The system operates in this mode when the vehicle is propelled by the electrical power stored in the high voltage traction battery. The torque is supplied to the output shafts by the traction motor. This is the preferred mode whenever the desired torque is low and can be produced more efficiently by the electrical system than the engine. The electric mode is also used in reverse because the engine can deliver torque only in a forward direction.
Positive Split Mode
The system operates in this mode when the engine is running and powering the generator motor which produces the electricity. The power from the engine is split between the path through the generator motor and the path to the output shafts of the vehicle. The electricity produced by the generator motor charges the high voltage traction battery or powers the traction motor. In this mode the traction motor can operate as a motor or as a generator to make up the difference between engine torque and desired torque at the wheels. This mode is preferred whenever the traction battery needs to be charged or at moderate loads at low speeds.
Negative Split Mode
The system operates in this mode when the engine is running but the generator motor is reducing the engine speed.
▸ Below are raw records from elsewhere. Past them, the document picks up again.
When Al_{Hf} in hexagonal hafnium (space group P6_3/mmc) is calculated with PBEsol on r2SCAN geometries (remark: not checked against measurements), the solution energy of Al relative to bulk Al is -0.63 eV.

We ran r2SCAN on r2SCAN+rVV10 geometries on one NH3 molecule in B/P co-doped amorphous silica (3 B and 2 P per 14 Si, Si28B6P4O75 supercell) (lowest-energy solute site in one amorphous cell, centred 2.2 Å from the nearest atom of the solute-free host, minimum solute–host separation r(N–B) = 1.69 Å) (remark: not checked against measurements; the glass is a bond-switching model; a structure isn't fully relaxed) and found that its binding energy of the dissolved species in the host (free gas as zero, negative if bound) is -0.74 eV.

When one CO molecule in methylated silica glass (SiCOH) with three Si atoms for every two methyl groups (simulation cell Si27C18O45H54) (lowest-energy solute site in one amorphous cell, centred 2.51 Å from the nearest atom of the solute-free host, minimum solute–host separation r(O–H) = 2.55 Å) is calculated with PBE0-D3(BJ) on r2SCAN+rVV10 geometries (remark: not checked against measurements; the glass is a bond-switching model), the binding energy of the dissolved species in the host (free gas as zero, negative if bound) is -0.20 eV.

When an additional phosphorus atom in the amorphous W2N matrix (geometry-optimized from the largest cavities, site average) is calculated with RPBE on r2SCAN geometries (remark: not checked against measurements; a learned potential made the glass; the glass settled further at some sites), the solution energy relative to bulk P is -0.60 eV.

When one H2 molecule in amorphous Si4O5N2 (at one cell's lowest site, centred 2.83 Å from the nearest atom of the undisturbed glass, closest contact H to O 2.67 Å) is calculated with PBE0-D3(BJ) on r2SCAN+rVV10 geometries (remark: not checked against measurements; a learned potential made the glass), the binding energy of the dissolved species in the host (free gas as zero, negative if bound) is -0.14 eV.

We ran r2SCAN+rVV10 on one triplet O2 molecule in organosilica glass (SiCOH) with Si:CH3 = 3:1 (model composition Si30C10O55H30) (lowest-energy solute site in one amorphous cell, centred 2.65 Å from the nearest atom of the solute-free host, minimum solute–host separation r(O–H) = 2.66 Å) (remark: not checked against measurements; the glass is a bond-switching model; the search can miss sites where the gas takes an electron or reacts) and found that its binding energy of the dissolved species in the host (free gas as zero, negative if bound) is -0.25 eV and its ΔZPE of dissolution is 0.02 eV.

We ran r2SCAN+rVV10 on one triplet O2 molecule in amorphous phosphosilicate with a 1:8 phosphorus-to-silicon atom ratio (represented by Si32P4O74) (deepest energy well in a single cell, centered 2.73 Å from the closest atom of the undisturbed matrix, with a closest O–O contact of 2.78 Å) (remark: not checked against measurements; the glass is a bond-switching model; the search can miss sites where the gas takes an electron or reacts) and found that its binding energy of the dissolved species in the host (free gas as zero, negative if bound) is -0.28 eV and its ΔZPE of dissolution is 0.03 eV.

When O_{i} in cubic cobalt aluminide (space group Pm-3m) (lowest-energy site, O coordinated by 2 Co and 4 Al, relative to gas-phase O2) is calculated with RPBE on rescaled r2SCAN geometries (remark: not checked against measurements; run without spin, though r2SCAN would give the crystal moments), the E_sol (no ZPE) is 0.38 eV and the energy of solution corrected for zero-point vibrations using r2SCAN frequencies is 0.41 eV.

This mode is never preferred but occurs if the engine is running, the vehicle speed is high, the high voltage traction battery is charged.
Engine Cranking Mode
The generator motor provides the engine cranking function to start or restart the internal combustion engine. When the PCM requests the engine cranking mode, the generator motor rapidly accelerates the engine speed up to about 950 RPM in about 0.3 seconds. When the engine speed reaches a calibrated speed the PCM commands the delivery of fuel and spark at the appropriate time.